Social Network: A trio of young architects enlivens a housing block for seniors by cleverly manipulating its facades and creating a series of community spaces.
One of the challenges in designing housing is finding a middle ground between monotonous repetition and arbitrary variety. For Torre Júlia, a 17-story municipal apartment building for senior citizens on the northern edge of Barcelona, a team of architects fresh out of architecture school—Ricard Galiana, Sergi Pons, and Pau Vidal—uses singular elements such as social spaces and circulation to cleverly navigate between these extremes.

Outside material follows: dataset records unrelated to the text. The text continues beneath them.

## W(110) on Ta2O5(111) (B-type pentoxide structure)
ML-r2SCAN+rVV10 with HSE06 band edges results
electron barrier: 0.89 eV

## film of Pb(111) on Si3N4(10−10) (β-silicon nitride structure)
ML-r2SCAN+rVV10 with HSE06 band edges results
electron barrier: 3.60 eV

## film of Pt3Sn(111) on Sr-terminated SrZrO3(010) (orthorhombic perovskite type)
ML-r2SCAN+rVV10 with HSE06 band edges results
electron barrier: 2.41 eV

## film of Ir(001) on In2O3(01−12) (corundum structure)
ML-r2SCAN+rVV10 with HSE06 band edges results
electron barrier: 0.01 eV

## In(101) on LiYF4(101) (scheelite structure)
ML-r2SCAN+rVV10 with HSE06 band edges results
electron barrier: 3.64 eV

## film of Na(110) on Y2O3(110) (bixbyite type)
ML-r2SCAN+rVV10 with HSE06 band edges results
electron barrier: 1.39 eV

## film of Li(110) on Al2O3(0001) (corundum structure)
ML-r2SCAN+rVV10 with HSE06 band edges results
electron barrier: 2.67 eV

## film of Co(0001) on SrMoO4(001) (scheelite type)
ML-r2SCAN+rVV10 with HSE06 band edges results
electron barrier: 0.98 eV

## film of RuAl(110) on Si3N4(10−10) (α-silicon nitride structure)
ML-r2SCAN+rVV10 with HSE06 band edges results
electron barrier: 3.95 eV

## film of Ta(110) on ZnO(10−10) (wurtzite type)
ML-r2SCAN+rVV10 with HSE06 band edges results
electron barrier: -0.27 eV

## CuPd(110) on SiC(11−20) (4H structure)
ML-r2SCAN+rVV10 with HSE06 band edges results
electron barrier: 1.68 eV

## film of Ga(010) on YAlO3(100) (orthorhombic perovskite type)
ML-r2SCAN+rVV10 with HSE06 band edges results
electron barrier: 3.08 eV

Developed after the trio won a 2007 competition for another project on the site that was subsequently canceled, their formal strategy is part of a larger aim to make the building into a community. “This is, after all, basically a social container,” explains Pons.

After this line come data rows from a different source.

ML estimates for known or invented materials (not first-principles results):

1. Ba4Ni4Cl6O23 (Pnma): ML-r2SCAN+U effective hole mass 14.7 m0
2. NaInSnO4 (Pmc21): ML-r2SCAN+rVV10 effective hole mass 4.0 m0
3. MgCoO(NbO4) (P-1): ML-r2SCAN+U effective hole mass 5.2 m0
4. CaTl2Cu2Bi2O7 (P-1, no. 2): ML-DFT (r2SCAN) effective hole mass 2.63 m0
5. RbAg9SnP34 (P63mc, no. 186): ML-r2SCAN+rVV10 effective hole mass 0.78 m0
6. Rb2LiMn(FN)6 (Fm-3m, no. 225): ML-DFT (r2SCAN) effective hole mass 6.8 m0
7. Cs2K3TlBr6 (C2, no. 5): ML-r2SCAN+rVV10 effective hole mass 5.3 m0
8. La5YSbC2Br15 (C2/c): ML-r2SCAN+rVV10 effective hole mass 6.5 m0
9. ZnMnTe2 (R3m, no. 160): ML-DFT (r2SCAN) effective hole mass 0.76 m0
10. CsCuThS3 (Cmcm, no. 63): ML-DFT (r2SCAN) effective hole mass 2.23 m0
11. In3AsTe6 (P-1): ML-r2SCAN+rVV10 effective hole mass 0.59 m0
12. SiTeS (P21/c, no. 14): ML-HSE06 with spin-orbit coupling where it matters, averaged at 300 K, over all directions avg. mh* at the HSE06 level 1.51 m0
13. B2 RbF: ML-DFT (r2SCAN) effective hole mass 2.95 m0
14. ordered CsSr0.5Ca0.5Bi (P-4m2, no. 115): ML-r2SCAN+rVV10 effective hole mass 3.17 m0
15. LaMnInS3 (P21/m, no. 11): ML-r2SCAN+rVV10 effective hole mass 1.69 m0
16. Er2Si2O7 (P41212, no. 92): ML-DFT (r2SCAN) effective hole mass 8.6 m0
17. Rb3Pb2V7O21 (P-1, no. 2): ML-DFT (r2SCAN) effective hole mass 9.0 m0
18. Bi4H2Se2S3 (R-3m, no. 166): ML-DFT (r2SCAN) effective hole mass 0.63 m0
19. NH4In(B2O4)2·2H2O (P6222, no. 180): ML-r2SCAN+rVV10 effective hole mass 8.0 m0
20. ordered MnGeSe0.5S1.5 (Pm, no. 6): ML-r2SCAN, averaged at 300 K, over all directions direction-averaged hole mass 0.78 m0
21. TlBiOSe2 (P4/nmm, no. 129): ML-HSE06 + spin-orbit coupling effective hole mass 0.274 m0
22. C11H20I3BrO3 (P21, no. 4): ML-r2SCAN+rVV10 effective hole mass 7.2 m0
23. Sr2YGaTe5 (Cmc21, no. 36): ML-r2SCAN+rVV10 effective hole mass 0.72 m0
24. Li2TlZn2F7 (I4/mmm): ML-DFT (r2SCAN) effective hole mass 1.96 m0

The design for the $9.7 million, 90,000-square-foot tower starts from a premise as boring as that for a speculative office block: a reinforced-concrete structure with a square footprint and repetitive horizontal ribbons of openings and spandrels finished in white corrugated aluminum. But the architects treat this basic volume as a neutral field over which they deploy a series of variations. The 77 rental units, which overlook the northwest and southeast exposures, are pulled back behind continuous terraces, converting the facades into a sun screen. Outdoor stairs run down the other two facades, selectively interrupting the spandrel bands with dramatic, Constructivist-looking diagonals that reveal planes of yellow and green behind them-part of a color-coding system that groups several floors together into communities around corner common rooms.